No doubt the consultation process around the implementation of this recommendation will sort everything out and it will run completely smoothly and deliver a workable outcome that satisfies everybody.
Why we need a new theory of fundraising ethics
But my point in this blog is not to rant about this one recommendation. It’s to ask how it even got to be made in the first place.
This proposed solution – imposing a restriction on the number of times a charity can contact someone – is not proportionate to the scale of the problem. I wrote last week on the Critical Fundraising blog that using Olive Cooke and people such as her as a benchmark for reforming fundraising practice would lead to extreme measures because Mrs Cooke was not a typical donor.
But the FRSB proposals are blanket recommendations that cover all donors, not just those who are likely to feel ‘overwhelmed’.
At the heart of the issue here is that the fundraising profession is attempting to modify its applied ethical codes without having much of an idea of the normative ethics that lie behind them.
The Code of Fundraising Practice and the Fundraising Promise tell fundraisers what they must and must not do, but they don’t tell them why the must or must not do those things.
Is it to protect public trust? Is it to improve and maintain donor relationship? Is it to provide meaningful philanthropy for donors?

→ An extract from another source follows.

We ran r2SCAN+U on Ra2CuHgO4 in P4/mmm and found that its theoretical smallest valence-to-conduction band separation at the same k-point is 1.71 eV and its theoretical fundamental gap including spin–orbit effects is 0.84 eV. We ran r²SCAN on Hf2C in Fd-3m and found that its Hf 5d PDOS per atom integrated over occupied states is 2.9, its occupied Hf 5d band center relative to the Fermi level is -2.43 eV, its C 2p PDOS per atom integrated over occupied states is 3.3 and its occupied C 2p band center relative to the Fermi level is -3.61 eV. When TiNbCu4 in Immm is calculated with r²SCAN, the abs(C_Q) for Nb is 74.0 MHz, the highest zero-field quadrupole resonance frequency of the Nb nuclei is 12.3 MHz, the principal EFG component V_zz at the Cu site is 3.29 ×10²¹ V/m², the EFG asymmetry parameter η at the Cu site is 0.01, the abs(C_Q) for Cu is 17.5 MHz and the highest zero-field quadrupole resonance frequency of the Cu nuclei is 8.75 MHz. When CaRhPt in Imma is calculated with r²SCAN, the ħω_p is 4.58 eV, the rms electron group velocity at E_F is 5.52 ×10⁵ m/s, the electrical resistivity times electron MFP is 14.0 ×10⁻¹⁶ Ω m², the lowest plasma frequency ω_p is 4.46 eV, the max. plasma freq. is 4.75 eV and the resistivity × MFP along the best axis is 13.5 ×10⁻¹⁶ Ω m². We ran r2SCAN+rVV10 on C22H22CoN8O6S2 in P-1 and found that its elastic constant C11 is 18.6 GPa, its elastic constant C12 is 5.8 GPa, its elastic constant C13 is 9.6 GPa, its elastic constant C22 is 31.2 GPa, its elastic constant C23 is 14.3 GPa and its elastic constant C33 is 35.0 GPa. When C14H23NOSi in P-1 is calculated with r2SCAN+rVV10 shifted to the HSE06 gap, the lowest photon energy with direct absorption coefficient α_dir ≥ 1 μm⁻¹ is 6.88 eV, the theoretical absorption onset relative to the band gap is 0.40 eV, the lowest photon energy with direct absorption coefficient α_dir ≥ 10 μm⁻¹ is 7.34 eV, the direct contribution to the absorption coefficient at 589 nm is 0.00 per μm and the theoretical maximum power conversion efficiency of a 0.5 μm thick solar cell from direct absorption is 0.0 %. When Ru2TiSi in P4/mmm is calculated with r²SCAN, the unscreened Drude plasma energy is 1.48 eV, the minimum principal-axis bare plasma energy ħω_p,min is 1.42 eV, the lowest plasmon energy is 19.58 eV, the onset of interband transitions is 0.47 eV, the solar absorptance of an opaque sample is 47 % and the luminous transmittance T_lum for a 10 nm thin film is 16 %. We ran r²SCAN on Y6CN2S3 in C2/m and found that its volume-normalized absorption cross section of a small nanosphere in water (400–700 nm) is 11 μm²/μm³ and its volume-normalized absorption cross section of a small nanosphere in water (700–1350 nm) is 25 μm²/μm³. We ran r²SCAN on Rb3Pu(AsO4)2 in C2/m and found that its first-neighbor distance r(As–O) is 1.66 Å, its first-neighbor distance r(Pu–O) is 2.35 Å and its first-neighbor distance r(Rb–O) is 2.76 Å. When LaRuSi2 in P21/m is calculated with r²SCAN, the maximum ρλ over the transport axes is 30.8 ×10⁻¹⁶ Ω m². We ran r²SCAN on Ca2PdZn2 in C2/c and found that its maximum ρλ over the transport axes is 24.1 ×10⁻¹⁶ Ω m². When ordered Ba3Sb1.5As0.5 in P21/c is calculated with r2SCAN+rVV10, the Ba 5p PDOS per atom integrated over occupied states is 6.0, the occupied Ba 5p band centre relative to the VBM is -13.23 eV, the Sb 5s PDOS per atom integrated over occupied states is 1.8, the occupied Sb 5s band centre relative to the VBM is -7.45 eV, the Sb 5p PDOS per atom integrated over occupied states is 4.9 and the occupied Sb 5p band centre relative to the VBM is -0.63 eV. We ran r²SCAN on Y3Ir2Al3 in Pnma and found that its Y 4d PDOS per atom integrated over occupied states is 2.0, its occupied Y 4d band center relative to the Fermi level is -2.25 eV, its Ir 5d PDOS per atom integrated over occupied states is 8.2, its occupied Ir 5d band center relative to the Fermi level is -2.97 eV, its Al 3p PDOS per atom integrated over occupied states is 2.2 and its occupied Al 3p band center relative to the Fermi level is -2.72 eV. We ran r2SCAN+rVV10 on CsNdS2 in P63/mmc and found that its energy separation between the two highest valence bands is 0.00 eV. When hR6-calcium disilicide is calculated with r²SCAN, the principal EFG component V_zz at the Ca site is -0.08 ×10²¹ V/m², the EFG asymmetry parameter η at the Ca site is 0.00, the abs(C_Q) for Ca is 0.080 MHz and the highest zero-field quadrupole resonance frequency of the Ca nuclei is 0.017 MHz. We ran r2SCAN+rVV10 on Fr2NaEuI6 in Fm-3m and found that its theoretical band gap is 0.00 eV. When Zr2TiAu in Ama2 is calculated with r²SCAN, the ħω_p is 2.57 eV, the rms electron group velocity at E_F is 2.31 ×10⁵ m/s, the electrical resistivity times electron MFP is 18.7 ×10⁻¹⁶ Ω m², the lowest plasma frequency ω_p is 2.36 eV, the max. plasma freq. is 2.68 eV and the resistivity × MFP along the best axis is 17.4 ×10⁻¹⁶ Ω m². When Ag2GeF6 in P21/c is calculated with r²SCAN, the enthalpy of formation is -2.05 eV per atom. We ran r²SCAN on Ag3O2(SeO4) in Cmc21 and found that its maximum ρλ over the transport axes is 315 ×10⁻¹⁶ Ω m². We ran r²SCAN on ordered Hf1.5Zr0.5Pd in P4mm and found that its mean atomic volume is 19.5 Å^3/atom. When Li3AgNp2S6 in C2/m is calculated with r²SCAN, the average Bader charge of Li is 0.91 e, the average Bader charge of Ag is 0.46 e, the average Bader charge of Np is 2.02 e and the average Bader charge of S is -1.20 e. We ran r²SCAN on Na2Ag2PuSe4 in C2/m and found that its average QTAIM atomic volume of Na is 10.4 Å^3, its average QTAIM atomic volume of Ag is 20.6 Å^3, its average QTAIM atomic volume of Pu is 19.9 Å^3 and its average QTAIM atomic volume of Se is 34.2 Å^3. We ran r2SCAN+rVV10 on C28H24N6 in P-1 and found that its energy above the convex hull is 180 meV per atom, its cohesive energy per atom is 5.19 eV per atom and its D_calc is 1.41 g/cm3. We ran r2SCAN+rVV10 on KLiSbBr6 in P312 and found that its mean atomic volume is 32.6 Å^3/atom.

Is it to do these things because doing so results in higher lifetime value (LTV) of supporters or because it’s the right thing to do in and of itself?
We just don’t know. Whenever we encounter ethical grey areas of current practice (such as whether to knock on doors bearing a ‘no cold calling’ sticker) or totally new ethical dilemmas, we’re not sure how to respond. Because fundraising has no ethical theory to guide it, this sector literally makes up its professional ethics as it goes along, often in response to a politician, journalist, or someone else outside of the fundraising profession, shouting very loudly that we need to change.
For the past two months, my fundraising think tank Rogare has been working on developing a new theory that aims to put the beneficiary at the centre of fundraising ethics. Fundraisers owe a duty to their beneficiaries that is at least equal to – if not greater than – the duty they owe to their donors. That’s the duty to ensure that nonprofit organisation have sufficient income to provide services. This is what grounds fundraisers’ duty to ask for support.
In a nutshell, the core of the theory we are developing is:
Ethical fundraising balances the duty of fundraisers to ask for support, with the rights of other stakeholders not to be put under ‘undue’ pressure to donate.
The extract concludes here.